From the first line to the last, restate the data word for word.
Record set Block Start
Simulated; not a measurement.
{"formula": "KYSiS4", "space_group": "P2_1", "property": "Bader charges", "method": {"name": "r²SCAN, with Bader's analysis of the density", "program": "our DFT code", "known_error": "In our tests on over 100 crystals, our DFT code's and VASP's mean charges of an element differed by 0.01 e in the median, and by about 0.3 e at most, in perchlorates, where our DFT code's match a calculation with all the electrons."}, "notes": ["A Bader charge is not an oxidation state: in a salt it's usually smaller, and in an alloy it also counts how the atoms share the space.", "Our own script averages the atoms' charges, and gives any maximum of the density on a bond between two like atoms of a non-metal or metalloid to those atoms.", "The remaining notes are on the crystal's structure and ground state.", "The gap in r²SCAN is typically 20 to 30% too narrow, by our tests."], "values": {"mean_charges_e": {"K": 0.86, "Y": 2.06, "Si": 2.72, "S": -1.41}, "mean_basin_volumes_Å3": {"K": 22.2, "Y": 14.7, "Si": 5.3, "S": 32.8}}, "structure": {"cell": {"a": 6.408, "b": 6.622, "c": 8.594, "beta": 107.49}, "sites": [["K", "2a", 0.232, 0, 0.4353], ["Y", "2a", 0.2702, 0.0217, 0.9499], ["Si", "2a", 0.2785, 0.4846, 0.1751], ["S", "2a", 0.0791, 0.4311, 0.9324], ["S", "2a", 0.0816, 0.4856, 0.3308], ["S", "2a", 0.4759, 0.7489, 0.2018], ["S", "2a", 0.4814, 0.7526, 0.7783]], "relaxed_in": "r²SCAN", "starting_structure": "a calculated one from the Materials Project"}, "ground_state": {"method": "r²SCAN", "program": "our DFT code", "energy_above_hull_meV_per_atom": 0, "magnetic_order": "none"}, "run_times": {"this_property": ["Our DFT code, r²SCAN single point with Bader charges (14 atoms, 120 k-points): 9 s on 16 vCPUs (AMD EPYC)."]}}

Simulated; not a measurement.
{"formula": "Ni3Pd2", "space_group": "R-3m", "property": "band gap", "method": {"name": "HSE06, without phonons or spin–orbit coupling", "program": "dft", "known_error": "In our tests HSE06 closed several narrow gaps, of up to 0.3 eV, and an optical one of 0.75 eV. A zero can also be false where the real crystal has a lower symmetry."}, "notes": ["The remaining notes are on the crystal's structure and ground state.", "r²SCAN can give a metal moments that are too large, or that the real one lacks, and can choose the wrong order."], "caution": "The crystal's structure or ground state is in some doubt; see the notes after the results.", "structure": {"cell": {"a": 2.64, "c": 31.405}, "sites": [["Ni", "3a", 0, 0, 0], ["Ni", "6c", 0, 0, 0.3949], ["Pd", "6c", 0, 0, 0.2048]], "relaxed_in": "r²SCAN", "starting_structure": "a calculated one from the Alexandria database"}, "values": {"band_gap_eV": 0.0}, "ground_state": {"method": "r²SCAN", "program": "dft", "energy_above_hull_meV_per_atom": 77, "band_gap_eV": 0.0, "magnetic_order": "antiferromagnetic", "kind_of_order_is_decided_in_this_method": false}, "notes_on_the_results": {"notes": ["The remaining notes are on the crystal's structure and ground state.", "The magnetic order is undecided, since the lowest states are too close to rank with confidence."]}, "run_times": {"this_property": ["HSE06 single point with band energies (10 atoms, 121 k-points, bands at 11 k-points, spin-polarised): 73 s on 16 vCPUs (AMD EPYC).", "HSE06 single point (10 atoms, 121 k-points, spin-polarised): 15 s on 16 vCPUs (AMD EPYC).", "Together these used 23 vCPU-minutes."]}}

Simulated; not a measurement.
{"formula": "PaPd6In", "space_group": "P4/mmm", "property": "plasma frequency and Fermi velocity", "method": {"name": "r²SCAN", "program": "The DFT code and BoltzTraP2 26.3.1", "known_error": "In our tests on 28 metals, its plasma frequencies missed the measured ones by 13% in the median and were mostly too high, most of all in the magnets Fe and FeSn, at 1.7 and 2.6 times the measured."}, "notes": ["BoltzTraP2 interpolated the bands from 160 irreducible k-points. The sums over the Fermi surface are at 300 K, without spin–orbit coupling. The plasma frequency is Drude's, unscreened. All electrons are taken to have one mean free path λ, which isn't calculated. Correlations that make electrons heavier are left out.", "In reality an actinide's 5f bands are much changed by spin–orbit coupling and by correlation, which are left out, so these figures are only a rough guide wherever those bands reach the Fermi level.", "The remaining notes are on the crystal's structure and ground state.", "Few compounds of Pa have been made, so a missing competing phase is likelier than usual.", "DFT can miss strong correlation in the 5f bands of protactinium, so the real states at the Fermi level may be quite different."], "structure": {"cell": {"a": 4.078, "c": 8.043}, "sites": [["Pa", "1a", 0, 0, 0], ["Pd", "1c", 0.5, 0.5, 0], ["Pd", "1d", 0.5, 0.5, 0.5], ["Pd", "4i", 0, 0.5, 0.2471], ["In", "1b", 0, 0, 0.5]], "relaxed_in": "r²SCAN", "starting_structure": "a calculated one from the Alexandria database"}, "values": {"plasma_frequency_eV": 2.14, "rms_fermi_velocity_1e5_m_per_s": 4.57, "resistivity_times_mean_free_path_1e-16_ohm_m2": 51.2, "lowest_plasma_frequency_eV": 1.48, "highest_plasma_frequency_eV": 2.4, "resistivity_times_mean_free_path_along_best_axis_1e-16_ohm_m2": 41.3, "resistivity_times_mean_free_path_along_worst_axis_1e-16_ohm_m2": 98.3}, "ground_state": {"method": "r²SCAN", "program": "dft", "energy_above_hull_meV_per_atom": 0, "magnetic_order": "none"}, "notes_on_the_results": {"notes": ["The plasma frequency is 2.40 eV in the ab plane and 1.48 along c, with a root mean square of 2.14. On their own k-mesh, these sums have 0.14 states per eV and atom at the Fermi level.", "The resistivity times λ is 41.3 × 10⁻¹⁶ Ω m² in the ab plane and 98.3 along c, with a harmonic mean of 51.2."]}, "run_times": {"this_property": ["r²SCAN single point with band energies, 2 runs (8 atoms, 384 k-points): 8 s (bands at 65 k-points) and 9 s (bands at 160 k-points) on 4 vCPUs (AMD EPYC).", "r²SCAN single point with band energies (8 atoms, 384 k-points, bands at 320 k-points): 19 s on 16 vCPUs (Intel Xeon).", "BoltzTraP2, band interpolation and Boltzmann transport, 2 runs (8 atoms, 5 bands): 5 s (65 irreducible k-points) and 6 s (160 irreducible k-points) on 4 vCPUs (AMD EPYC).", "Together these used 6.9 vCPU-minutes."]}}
Record set Block End
■ Response below
Simulated; not a measurement.
{"formula": "KYSiS4", "space_group": "P2_1", "property": "Bader charges", "method": {"name": "r²SCAN, with Bader's analysis of the density", "program": "our DFT code", "known_error": "In our tests on over 100 crystals, our DFT code's and VASP's mean charges of an element differed by 0.01 e in the median, and by about 0.3 e at most, in perchlorates, where our DFT code's match a calculation with all the electrons."}, "notes": ["A Bader charge is not an oxidation state: in a salt it's usually smaller, and in an alloy it also counts how the atoms share the space.", "Our own script averages the atoms' charges, and gives any maximum of the density on a bond between two like atoms of a non-metal or metalloid to those atoms.", "The remaining notes are on the crystal's structure and ground state.", "The gap in r²SCAN is typically 20 to 30% too narrow, by our tests."], "values": {"mean_charges_e": {"K": 0.86, "Y": 2.06, "Si": 2.72, "S": -1.41}, "mean_basin_volumes_Å3": {"K": 22.2, "Y": 14.7, "Si": 5.3, "S": 32.8}}, "structure": {"cell": {"a": 6.408, "b": 6.622, "c": 8.594, "beta": 107.49}, "sites": [["K", "2a", 0.232, 0, 0.4353], ["Y", "2a", 0.2702, 0.0217, 0.9499], ["Si", "2a", 0.2785, 0.4846, 0.1751], ["S", "2a", 0.0791, 0.4311, 0.9324], ["S", "2a", 0.0816, 0.4856, 0.3308], ["S", "2a", 0.4759, 0.7489, 0.2018], ["S", "2a", 0.4814, 0.7526, 0.7783]], "relaxed_in": "r²SCAN", "starting_structure": "a calculated one from the Materials Project"}, "ground_state": {"method": "r²SCAN", "program": "our DFT code", "energy_above_hull_meV_per_atom": 0, "magnetic_order": "none"}, "run_times": {"this_property": ["Our DFT code, r²SCAN single point with Bader charges (14 atoms, 120 k-points): 9 s on 16 vCPUs (AMD EPYC)."]}}

Simulated; not a measurement.
{"formula": "Ni3Pd2", "space_group": "R-3m", "property": "band gap", "method": {"name": "HSE06, without phonons or spin–orbit coupling", "program": "dft", "known_error": "In our tests HSE06 closed several narrow gaps, of up to 0.3 eV, and an optical one of 0.75 eV. A zero can also be false where the real crystal has a lower symmetry."}, "notes": ["The remaining notes are on the crystal's structure and ground state.", "r²SCAN can give a metal moments that are too large, or that the real one lacks, and can choose the wrong order."], "caution": "The crystal's structure or ground state is in some doubt; see the notes after the results.", "structure": {"cell": {"a": 2.64, "c": 31.405}, "sites": [["Ni", "3a", 0, 0, 0], ["Ni", "6c", 0, 0, 0.3949], ["Pd", "6c", 0, 0, 0.2048]], "relaxed_in": "r²SCAN", "starting_structure": "a calculated one from the Alexandria database"}, "values": {"band_gap_eV": 0.0}, "ground_state": {"method": "r²SCAN", "program": "dft", "energy_above_hull_meV_per_atom": 77, "band_gap_eV": 0.0, "magnetic_order": "antiferromagnetic", "kind_of_order_is_decided_in_this_method": false}, "notes_on_the_results": {"notes": ["The remaining notes are on the crystal's structure and ground state.", "The magnetic order is undecided, since the lowest states are too close to rank with confidence."]}, "run_times": {"this_property": ["HSE06 single point with band energies (10 atoms, 121 k-points, bands at 11 k-points, spin-polarised): 73 s on 16 vCPUs (AMD EPYC).", "HSE06 single point (10 atoms, 121 k-points, spin-polarised): 15 s on 16 vCPUs (AMD EPYC).", "Together these used 23 vCPU-minutes."]}}

Simulated; not a measurement.
{"formula": "PaPd6In", "space_group": "P4/mmm", "property": "plasma frequency and Fermi velocity", "method": {"name": "r²SCAN", "program": "The DFT code and BoltzTraP2 26.3.1", "known_error": "In our tests on 28 metals, its plasma frequencies missed the measured ones by 13% in the median and were mostly too high, most of all in the magnets Fe and FeSn, at 1.7 and 2.6 times the measured."}, "notes": ["BoltzTraP2 interpolated the bands from 160 irreducible k-points. The sums over the Fermi surface are at 300 K, without spin–orbit coupling. The plasma frequency is Drude's, unscreened. All electrons are taken to have one mean free path λ, which isn't calculated. Correlations that make electrons heavier are left out.", "In reality an actinide's 5f bands are much changed by spin–orbit coupling and by correlation, which are left out, so these figures are only a rough guide wherever those bands reach the Fermi level.", "The remaining notes are on the crystal's structure and ground state.", "Few compounds of Pa have been made, so a missing competing phase is likelier than usual.", "DFT can miss strong correlation in the 5f bands of protactinium, so the real states at the Fermi level may be quite different."], "structure": {"cell": {"a": 4.078, "c": 8.043}, "sites": [["Pa", "1a", 0, 0, 0], ["Pd", "1c", 0.5, 0.5, 0], ["Pd", "1d", 0.5, 0.5, 0.5], ["Pd", "4i", 0, 0.5, 0.2471], ["In", "1b", 0, 0, 0.5]], "relaxed_in": "r²SCAN", "starting_structure": "a calculated one from the Alexandria database"}, "values": {"plasma_frequency_eV": 2.14, "rms_fermi_velocity_1e5_m_per_s": 4.57, "resistivity_times_mean_free_path_1e-16_ohm_m2": 51.2, "lowest_plasma_frequency_eV": 1.48, "highest_plasma_frequency_eV": 2.4, "resistivity_times_mean_free_path_along_best_axis_1e-16_ohm_m2": 41.3, "resistivity_times_mean_free_path_along_worst_axis_1e-16_ohm_m2": 98.3}, "ground_state": {"method": "r²SCAN", "program": "dft", "energy_above_hull_meV_per_atom": 0, "magnetic_order": "none"}, "notes_on_the_results": {"notes": ["The plasma frequency is 2.40 eV in the ab plane and 1.48 along c, with a root mean square of 2.14. On their own k-mesh, these sums have 0.14 states per eV and atom at the Fermi level.", "The resistivity times λ is 41.3 × 10⁻¹⁶ Ω m² in the ab plane and 98.3 along c, with a harmonic mean of 51.2."]}, "run_times": {"this_property": ["r²SCAN single point with band energies, 2 runs (8 atoms, 384 k-points): 8 s (bands at 65 k-points) and 9 s (bands at 160 k-points) on 4 vCPUs (AMD EPYC).", "r²SCAN single point with band energies (8 atoms, 384 k-points, bands at 320 k-points): 19 s on 16 vCPUs (Intel Xeon).", "BoltzTraP2, band interpolation and Boltzmann transport, 2 runs (8 atoms, 5 bands): 5 s (65 irreducible k-points) and 6 s (160 irreducible k-points) on 4 vCPUs (AMD EPYC).", "Together these used 6.9 vCPU-minutes."]}}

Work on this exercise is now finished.